Internet of Things(IoT) has been fueling the growth in the industrial sector which is on the hunt for more data. For the industrial sector, it is a completely different ball game as they can’t connect everything to the cloud due to security reasons, a lot of correlation would be eventually done on the cloud but some of that data is going to be processed on the edge. Only a Data Scientist with a very good domain expertise of the industry can help optimise Big Data for Machine Learning. Else, we won’t get an optimum result.
This architecture where CIOs are able to get maximum value out of Big Data is very much essential and can only be achieved if we integrate every moving part of the business with data. Data which can be stored, processed and correlated to solve problems and find solutions.

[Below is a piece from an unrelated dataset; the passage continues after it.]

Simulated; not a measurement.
{"material": "amorphous SiO₂/largely crystalline HfO₂ with an oxide layer of 50% Mo and 50% Y", "family": "dipole layers between amorphous silica and largely crystalline hafnia", "design": {"dopant": "Y", "codopant": "Mo", "share": 50}, "added_cations_1e14_per_cm2": {"Mo": 3.63, "Y": 3.63}, "method": "Learned potentials made this structure. NEP89 quenched the two films, and PET-MAD relaxed them, and then, with every mass set to 25 u, melted the middle of the stack at 5000 K, held it at 3200 K for 4.5 ps, cooled it to 1400 K in 9 ps and then to 100 K, and relaxed it. r²SCAN at 500 eV (PAW, Γ point, dipole correction) then relaxed it for up to 12 steps, towards 0.12 eV/Å. Atoms tagged 0 stayed where the potentials put them, and those tagged 2 moved as one body. The undoped stacks' and crystalline oxides' values were calculated beforehand in the DFT code, with the same PAW files. A threshold shift is the vacuum step of a blank, which is the same stack with a layer of HfO₂, less this stack's.", "check_against_measurements": "This method missed its check: for six elements, differences between mean shifts were 0.32 V off, where 0.25 was allowed and predicting no change gives 0.44. That supports a large change's direction, and not its size. The other quantities are unchecked. No measured shift was compared for Mo. Measured with Y alone, in other stacks: −0.14 V for 0.1 nm of its oxide, and −0.22 V for 0.7 nm (Zheng et al., IEEE Transactions on Electron Devices, 2022).", "limits": "There is no silicon channel, gate metal or fixed charge, and the layer was put at the interface by hand. The potentials have no explicit long-range electrostatics. PET-MAD's energies favour large dipoles more than r²SCAN's do, so it probably exaggerates differences between layers. The slab's free faces can set its gap. The melt's height is fixed by an assumed volume for each oxide, which the added thickness mostly repeats.", "note": "This is one small glass. Its step scatters from glass to glass by 0.6 to 1.2 V, depending on the layer, so only the mean of many is a prediction. A state's shares are as the DFT code divides it among the atoms, and another division would give other shares.", "zero_of_the_shifts": "The blank only adds HfO₂ to HfO₂, which should shift nothing, yet its vacuum step lies 0.26 ± 0.05 V from that of the stack with no layer, for an unknown cause. So the zero of these shifts is unsure by about that much, and those from the blank were mostly more negative than the measured ones. This layer's mean shift is negative from the blank and positive from the stack with no layer, so the calculation doesn't show which way it moves a threshold.", "threshold_shift_of_all_cells_V": {"mean": -0.226, "standard_error": 0.074, "cells": 128, "mean_from_the_stack_with_no_layer": 0.039}, "r2SCAN": {"vacuum_step_hafnia_less_silica_eV": -1.252, "slab_gap_eV": 2.026, "highest_filled_state_shares": {"Si": 0.0, "O": 0.95, "Hf": 0.05, "Y": 0.0, "Mo": 0.0}, "lowest_empty_state_shares": {"Si": 0.0, "O": 0.35, "Hf": 0.03, "Y": 0.01, "Mo": 0.61}, "threshold_shift_V": -0.723, "largest_force_left_eV_per_angstrom": 0.047, "dopants": {"Mo": {"effective_coordination_number": 4.01, "oxygen_bond_angstrom": 1.791, "share_of_its_oxygens_on_Si": 0.18, "share_of_its_oxygens_on_Hf": 0.35}, "Y": {"effective_coordination_number": 5.26, "oxygen_bond_angstrom": 2.264, "share_of_its_oxygens_on_Si": 0.35, "share_of_its_oxygens_on_Hf": 0.35}}, "Si_O_Si_bridges": 44, "oxygens_on_one_Si": 8, "O_O_bonds": 0}, "structure_from_the_learned_potentials": {"cell_angstrom": [10.5, 10.5, 30.0], "elements": "Si Si O O O Si O Si Si O O Si O O Si O O O O O O Si O O Si Si Si Si O O O Si O O O O Si O Si O O O O O Si O O O Si O O Si O Si O O Si O O O Si O Si O O O O O Si O Si O O O O Hf O Hf O Hf O O Hf O Hf Hf O O Hf O O O Hf O Hf O Hf O O O Hf O Hf O Hf Hf O Hf O O O O O O O O O O O O Hf O O O O Hf Hf O O Hf O O O Hf Hf Hf O Hf O O Hf O O O Y O O O O O O Mo Mo O O O O O Y O O O Mo Y O O Y Mo O O", "tags": "01101100010001111011011010111101100111011111110010010011101000001100010021211111222212222112121221111122111221211121212122121212122221222111221111111111111111111111111111", "positions_angstrom": [[5.265, 9.789, 6.23], [7.544, 5.77, 9.28], [9.096, 1.933, 20.895], [4.364, 3.748, 6.635], [10.191, 7.268, 11.975], [2.128, 4.859, 14.31], [2.082, 4.79, 7.286], [4.171, 7.804, 8.244], [0.012, 1.104, 6.957], [3.225, 9.602, 11.858], [4.382, 6.175, 7.963], [0.307, 8.926, 5.966], [2.952, 1.602, 7.44], [9.553, 2.917, 10.891], [9.219, 8.421, 11.4], [5.262, 0.677, 11.615], [8.66, 5.325, 10.385], [5.263, 8.869, 7.608], [8.473, 3.819, 13.02], [9.847, 9.788, 12.006], [6.665, 4.502, 8.756], [3.637, 8.125, 11.342], [1.769, 2.924, 9.188], [0.81, 10.486, 6.069], [10.472, 9.987, 13.516], [8.231, 9.89, 6.202], [1.021, 6.403, 12.018], [6.489, 7.091, 11.745], [2.383, 7.118, 11.534], [10.404, 1.014, 13.964], [0.596, 0.721, 8.455], [6.024, 1.36, 12.926], [0.969, 3.95, 15.072], [3.448, 6.298, 5.594], [4.139, 8.991, 5.304], [7.7, 8.168, 11.941], [3.645, 0.571, 11.329], [6.965, 2.96, 10.716], [2.056, 1.378, 8.773], [1.318, 9.198, 13.862], [9.282, 8.342, 9.786], [5.614, 9.776, 17.47], [6.528, 6.699, 10.154], [5.369, 2.914, 13.001], [9.994, 4.396, 10.336], [3.092, 1.948, 12.013], [1.498, 8.148, 5.174], [10.365, 4.466, 8.762], [8.17, 2.811, 11.778], [6.758, 9.815, 5.544], [2.825, 8.132, 7.385], [5.82, 3.444, 9.704], [8.307, 6.558, 8.055], [2.994, 7.885, 5.778], [3.974, 8.149, 9.773], [2.993, 0.6, 9.831], [4.008, 3.297, 12.181], [8.932, 0.849, 6.594], [3.085, 4.257, 13.136], [9.318, 9.075, 5.276], [3.603, 5.219, 6.855], [0.397, 2.699, 6.847], [4.455, 2.186, 7.242], [5.073, 0.924, 6.405], [4.543, 3.857, 10.705], [0.711, 5.029, 11.214], [5.297, 2.321, 8.641], [10.45, 8.149, 7.384], [1.056, 3.74, 7.955], [5.004, 7.667, 12.082], [9.045, 8.014, 8.213], [8.076, 9.159, 7.636], [2.154, 5.728, 24.766], [2.182, 4.091, 17.508], [9.15, 5.728, 24.762], [9.123, 8.635, 19.51], [9.15, 7.148, 21.001], [4.022, 6.077, 20.661], [0.114, 4.908, 18.892], [7.398, 0.765, 20.692], [9.143, 2.918, 24.822], [2.149, 0.477, 24.772], [0.401, 1.769, 24.4], [0.405, 0.516, 22.816], [9.061, 3.336, 19.406], [9.156, 9.606, 23.302], [9.155, 0.479, 24.774], [0.4, 3.242, 23.014], [3.902, 7.017, 24.398], [0.411, 6.292, 16.507], [5.668, 7.2, 20.95], [5.652, 8.167, 24.825], [7.411, 6.022, 20.691], [5.647, 0.477, 24.758], [1.905, 8.736, 19.415], [7.41, 0.51, 22.816], [2.153, 4.355, 23.294], [0.324, 7.468, 19.18], [2.279, 7.136, 20.68], [5.671, 1.859, 20.918], [5.704, 3.318, 19.434], [5.603, 9.837, 21.085], [9.147, 4.353, 23.296], [7.388, 5.764, 22.816], [0.379, 6.058, 20.676], [3.918, 0.686, 20.698], [2.197, 1.852, 21.035], [5.645, 4.357, 23.298], [2.154, 2.919, 24.823], [7.407, 4.627, 19.232], [2.152, 8.169, 24.824], [3.77, 9.752, 19.13], [2.14, 9.859, 21.147], [7.402, 2.113, 19.0], [7.406, 8.488, 23.013], [9.604, 3.522, 16.983], [5.647, 5.725, 24.776], [9.158, 9.894, 21.19], [3.89, 0.508, 22.811], [8.146, 0.742, 16.077], [5.653, 9.599, 23.295], [5.644, 2.918, 24.823], [4.435, 7.135, 18.644], [3.903, 8.484, 23.005], [9.216, 8.806, 17.357], [3.897, 1.768, 24.392], [2.297, 3.258, 19.567], [3.899, 3.232, 22.997], [5.669, 4.636, 21.144], [7.401, 7.017, 24.4], [0.405, 8.488, 23.003], [0.406, 5.765, 22.811], [7.394, 3.238, 23.003], [0.379, 0.864, 20.747], [0.405, 7.021, 24.394], [2.154, 9.605, 23.296], [3.906, 5.761, 22.814], [5.788, 8.593, 19.383], [2.164, 8.872, 17.342], [2.036, 4.611, 21.074], [7.398, 1.771, 24.394], [9.157, 8.167, 24.826], [3.954, 4.638, 19.265], [9.236, 4.599, 21.079], [4.382, 5.369, 17.123], [6.974, 8.518, 15.698], [7.231, 3.244, 15.168], [2.94, 5.712, 15.428], [3.895, 2.079, 19.188], [5.797, 5.524, 15.36], [0.459, 2.385, 19.254], [7.123, 4.938, 14.365], [8.366, 9.43, 15.943], [3.916, 8.662, 15.55], [3.714, 0.852, 16.436], [0.332, 10.019, 19.271], [6.672, 5.808, 12.723], [7.458, 9.893, 19.264], [1.839, 7.801, 15.326], [1.272, 6.088, 13.608], [8.489, 5.716, 14.979], [5.787, 0.74, 14.358], [0.53, 4.653, 17.05], [6.065, 1.661, 16.293], [5.423, 3.477, 17.395], [9.392, 9.103, 14.483], [9.386, 2.63, 14.789], [3.881, 9.72, 16.964], [7.65, 1.465, 12.586], [7.441, 7.404, 19.141]]}, "structure_after_r2SCAN": {"cell_angstrom": [10.5, 10.5, 30.0], "elements": "Si Si O O O Si O Si Si O O Si O O Si O O O O O O Si O O Si Si Si Si O O O Si O O O O Si O Si O O O O O Si O O O Si O O Si O Si O O Si O O O Si O Si O O O O O Si O Si O O O O Hf O Hf O Hf O O Hf O Hf Hf O O Hf O O O Hf O Hf O Hf O O O Hf O Hf O Hf Hf O Hf O O O O O O O O O O O O Hf O O O O Hf Hf O O Hf O O O Hf Hf Hf O Hf O O Hf O O O Y O O O O O O Mo Mo O O O O O Y O O O Mo Y O O Y Mo O O", "tags": "01101100010001111011011010111101100111011111110010010011101000001100010021211111222212222112121221111122111221211121212122121212122221222111221111111111111111111111111111", "positions_angstrom": [[5.265, 9.789, 6.23], [7.559, 5.759, 9.277], [9.177, 1.769, 20.71], [4.364, 3.748, 6.635], [10.228, 7.208, 11.937], [2.165, 4.74, 14.219], [2.082, 4.79, 7.286], [4.171, 7.804, 8.244], [0.012, 1.104, 6.957], [3.233, 9.54, 11.84], [4.382, 6.175, 7.963], [0.307, 8.926, 5.966], [2.952, 1.602, 7.44], [9.579, 2.842, 10.804], [9.251, 8.369, 11.384], [5.295, 0.576, 11.507], [8.662, 5.283, 10.383], [5.263, 8.869, 7.608], [8.528, 3.704, 12.942], [9.927, 9.734, 11.928], [6.665, 4.502, 8.756], [3.667, 8.064, 11.341], [1.777, 2.923, 9.188], [0.81, 10.486, 6.069], [10.55, 9.883, 13.44], [8.231, 9.89, 6.202], [1.05, 6.335, 11.978], [6.527, 7.05, 11.744], [2.428, 7.029, 11.502], [10.495, 0.901, 13.909], [0.596, 0.721, 8.455], [6.073, 1.233, 12.818], [1.022, 3.804, 14.953], [3.448, 6.298, 5.594], [4.139, 8.991, 5.304], [7.74, 8.126, 11.95], [3.672, 0.485, 11.271], [6.99, 2.902, 10.666], [2.056, 1.378, 8.773], [1.374, 9.067, 13.79], [9.288, 8.31, 9.777], [5.694, 9.593, 17.294], [6.552, 6.694, 10.147], [5.416, 2.784, 12.939], [9.992, 4.352, 10.324], [3.14, 1.854, 11.975], [1.498, 8.148, 5.174], [10.365, 4.466, 8.762], [8.207, 2.711, 11.697], [6.758, 9.815, 5.544], [2.825, 8.132, 7.385], [5.843, 3.429, 9.687], [8.307, 6.558, 8.055], [2.994, 7.885, 5.778], [3.999, 8.139, 9.773], [2.991, 0.551, 9.794], [4.057, 3.197, 12.132], [8.932, 0.849, 6.594], [3.128, 4.16, 13.054], [9.318, 9.075, 5.276], [3.603, 5.219, 6.855], [0.397, 2.699, 6.847], [4.455, 2.186, 7.242], [5.073, 0.924, 6.405], [4.576, 3.827, 10.692], [0.721, 4.953, 11.202], [5.297, 2.321, 8.641], [10.45, 8.149, 7.384], [1.056, 3.74, 7.955], [5.036, 7.612, 12.082], [9.045, 8.014, 8.213], [8.076, 9.159, 7.636], [2.243, 5.57, 24.581], [2.262, 3.885, 17.341], [9.239, 5.57, 24.578], [9.214, 8.459, 19.322], [9.235, 6.987, 20.816], [4.108, 5.92, 20.493], [0.224, 4.734, 18.758], [7.486, 0.597, 20.505], [9.232, 2.76, 24.637], [2.238, 0.319, 24.587], [0.49, 1.611, 24.215], [0.494, 0.358, 22.632], [9.146, 3.164, 19.232], [9.246, 9.449, 23.118], [9.244, 0.321, 24.589], [0.489, 3.084, 22.829], [3.991, 6.86, 24.214], [0.522, 6.121, 16.404], [5.759, 7.041, 20.78], [5.741, 8.01, 24.641], [7.505, 5.855, 20.509], [5.736, 0.319, 24.574], [2.006, 8.569, 19.254], [7.499, 0.352, 22.631], [2.242, 4.197, 23.11], [0.426, 7.302, 19.011], [2.37, 6.975, 20.525], [5.758, 1.697, 20.746], [5.79, 3.156, 19.271], [5.697, 9.678, 20.904], [9.236, 4.195, 23.112], [7.477, 5.606, 22.632], [0.472, 5.903, 20.514], [4.006, 0.529, 20.52], [2.285, 1.691, 20.861], [5.734, 4.2, 23.114], [2.243, 2.762, 24.638], [7.497, 4.459, 19.053], [2.241, 8.012, 24.64], [3.867, 9.602, 18.959], [2.224, 9.701, 20.966], [7.477, 1.942, 18.818], [7.496, 8.33, 22.829], [9.668, 3.367, 16.857], [5.736, 5.568, 24.592], [9.25, 9.734, 20.997], [3.979, 0.35, 22.626], [8.194, 0.578, 15.939], [5.742, 9.441, 23.11], [5.734, 2.76, 24.638], [4.485, 6.982, 18.5], [3.992, 8.326, 22.821], [9.283, 8.626, 17.182], [3.986, 1.61, 24.208], [2.38, 3.089, 19.404], [3.988, 3.074, 22.813], [5.758, 4.478, 20.96], [7.49, 6.859, 24.216], [0.494, 8.33, 22.819], [0.496, 5.607, 22.627], [7.484, 3.08, 22.819], [0.464, 0.694, 20.557], [0.494, 6.864, 24.21], [2.243, 9.448, 23.112], [3.995, 5.603, 22.63], [5.877, 8.428, 19.22], [2.253, 8.736, 17.187], [2.12, 4.45, 20.902], [7.487, 1.613, 24.21], [9.246, 8.01, 24.641], [4.029, 4.471, 19.106], [9.318, 4.438, 20.903], [4.447, 5.218, 16.986], [7.023, 8.345, 15.526], [7.282, 3.122, 15.071], [3.008, 5.568, 15.323], [3.981, 1.912, 19.014], [5.907, 5.425, 15.302], [0.546, 2.206, 19.075], [7.213, 4.829, 14.294], [8.404, 9.267, 15.794], [3.978, 8.499, 15.368], [3.796, 0.689, 16.258], [0.432, 9.85, 19.081], [6.735, 5.736, 12.676], [7.544, 9.724, 19.075], [1.9, 7.653, 15.233], [1.304, 5.985, 13.557], [8.599, 5.564, 14.914], [5.866, 0.571, 14.233], [0.614, 4.473, 16.922], [6.117, 1.506, 16.164], [5.484, 3.321, 17.24], [9.434, 8.984, 14.336], [9.428, 2.487, 14.706], [3.968, 9.555, 16.783], [7.695, 1.347, 12.465], [7.519, 7.232, 18.962]]}, "run_times": ["melt and quench of 2 cells with the learned potential PET-MAD, 64 runs (170 atoms): 2,051 to 5,493 s each on 4 vCPUs (AMD EPYC, Intel Xeon).", "r²SCAN relaxation, 128 runs (170 atoms): 131 to 1,350 s each on 16 vCPUs (AMD EPYC, Intel Xeon).", "HSE06 single point, 4 runs (170 atoms): 487 to 845 s each on 16 vCPUs (AMD EPYC, Intel Xeon)."]}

When a business is trying to respond to the customer that expects much more rapid change, IT must respond to that change. We can see a rapid change where companies are investing more on Cloud Computing, Big Data & Analytics rather that legacy desktops and server applications. CIOs are the driving force behind this shift and their effort to enforce such changes should always be appreciated. A CIO in the present day needs to be a full-blown business leader who understands both the impact of advanced new technologies on business metrics and how to make these new technologies effectively.
Another important aspect is that CIOs should keep asking questions like “What if we try to do it this way? How could this change make an impact for the business?”. This type of ability to imagine the unknown is what CIOs need to unlock and build models that predict and optimize business outcomes.